Top of Text segment

Skrufff: Did you ever take her out to clubs? (how much did you approve of you DJing, with the drug culture associated with clubs?)
David Holmes: “We never spoke about the drugs or anything like that. Of course she knew about that, but we never discussed it. There was an element of trust from her part. I never took her to clubs though; you have to draw the line somewhere. She just let me get on with it.”
Skrufff: How much do commercial considerations figure in the album? How conscious are you of making any tracks deliberately radio friendly?
David Holmes: “None. When you make a record, you can only make what’s from your heart and I set out with that in my sights. No one can take that away from you then. I don’t even know how anyone can make a record with commercial considerations in mind, you’re either that way inclined or not. To me, you can’t walk in the studio one day saying ‘today I’m going to make a single’. Luckily “X Factor” isn’t the world we’re living in, it’s just a part of it. People can still be free to express themselves and that’s what I try to do, express myself.”

Bottom of Text segment

▶ _What is needed_
Using the interview with David Holmes, answer these:
1. Where did Holmes never take the woman being discussed?
2. According to Holmes, what can you only make when you make a record?
3. Which show title does he mention as not being the world we're living in?

Top of Data for review

Relaxed structures: In0.3125Al0.6875As0.1875Sb0.8125/In0.1875Ga0.8125Sb on InAs(001)

Each layer is strained to the substrate's lattice, and an alloy is one quasirandom cell.

A superlattice of the two layers (Al15As4Ga20In13Sb44), relaxed in r2SCAN:
96
Lattice="8.6069 0 0 0 8.6069 0 0 0 37.6887" pbc="T T T"
In 0.052 8.606 0.723
In 4.251 8.602 0.728
Al 8.522 4.328 0.823
In 4.372 4.321 0.87
As 6.563 4.383 2.332
Sb 2.05 4.303 2.43
Sb 6.459 8.529 2.377
Sb 2.148 0.013 2.555
Al 6.48 6.339 3.834
In 6.498 2.249 3.902
Al 2.128 2.204 4.05
Al 2.141 6.413 4.024
Sb 4.376 6.399 5.464
Sb 8.543 6.411 5.497
Sb 4.277 2.199 5.585
Sb 0.042 2.186 5.672
Al 4.337 8.571 7.015
Al 4.427 4.334 7.135
Al 8.58 8.542 7.067
Al 8.486 4.363 7.18
Sb 2.171 4.425 8.531
As 6.436 4.341 8.614
Sb 2.166 8.482 8.56
Sb 6.448 8.591 8.631
Al 6.465 2.279 10.018
In 2.115 2.176 10.135
Al 6.375 6.351 10.114
Al 2.257 6.421 10.224
As 4.342 6.409 11.543
Sb 8.592 6.337 11.632
Sb 4.419 2.169 11.653
Sb 8.464 2.288 11.751
In 4.341 8.468 13.189
In 4.38 4.415 13.275
In 8.583 8.577 13.267
Al 8.498 4.363 13.396
As 6.506 4.438 14.848
Sb 2.096 4.329 14.893
Sb 6.44 8.483 14.987
Sb 2.178 8.593 14.965
In 6.438 2.287 16.387
Al 2.178 2.184 16.455
Al 6.46 6.302 16.452
Al 2.151 6.43 16.498
Sb 0.071 2.251 18.036
Sb 8.596 6.337 18.013
Sb 4.317 6.409 18.034
Sb 4.242 2.181 18.096
Ga 4.284 4.313 19.631
Ga 4.312 8.584 19.557
In 8.594 8.591 19.63
Ga 0.021 4.301 19.672
Sb 6.332 -0.001 21.226
Sb 2.179 4.311 21.2
Sb 6.429 4.297 21.161
Sb 2.269 8.588 21.212
Ga 2.216 2.149 22.718
Ga 6.389 2.166 22.726
Ga 2.214 6.446 22.745
Ga 6.392 6.435 22.72
Sb 0 2.143 24.139
Sb 8.6 6.459 24.149
Sb 4.301 2.159 24.35
Sb 4.309 6.445 24.355
Ga 4.305 -0.001 25.894
In 8.603 0.001 25.888
Ga 4.303 4.302 25.886
In 8.605 4.299 25.88
Sb 2.241 -0.001 27.527
Sb 6.363 0 27.53
Sb 2.254 4.304 27.508
Sb 6.349 4.303 27.513
Ga 2.213 2.163 29.042
Ga 6.391 2.16 29.045
Ga 2.21 6.444 29.044
Ga 6.393 6.447 29.048
Sb 8.606 2.23 30.473
Sb 0 6.38 30.482
Sb 4.302 2.139 30.661
Sb 4.3 6.472 30.665
In 0.011 0.006 32.125
Ga 8.599 4.301 32.089
Ga 4.295 0.005 32.232
Ga 4.309 4.304 32.165
Sb 2.13 4.299 33.643
Sb 6.474 4.307 33.67
Sb 2.2 0.012 33.828
Sb 6.408 0.004 33.793
Ga 2.137 6.39 35.243
Ga 2.137 2.226 35.278
Ga 6.468 2.19 35.258
Ga 6.467 6.426 35.26
Sb 4.292 6.405 36.739
Sb 4.31 2.21 36.761
Sb 8.596 2.272 36.826
Sb 0.007 6.355 36.798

Bottom of Data for review

▶ _Finished exercise_
1. To clubs.
2. What's from your heart.
3. "X Factor".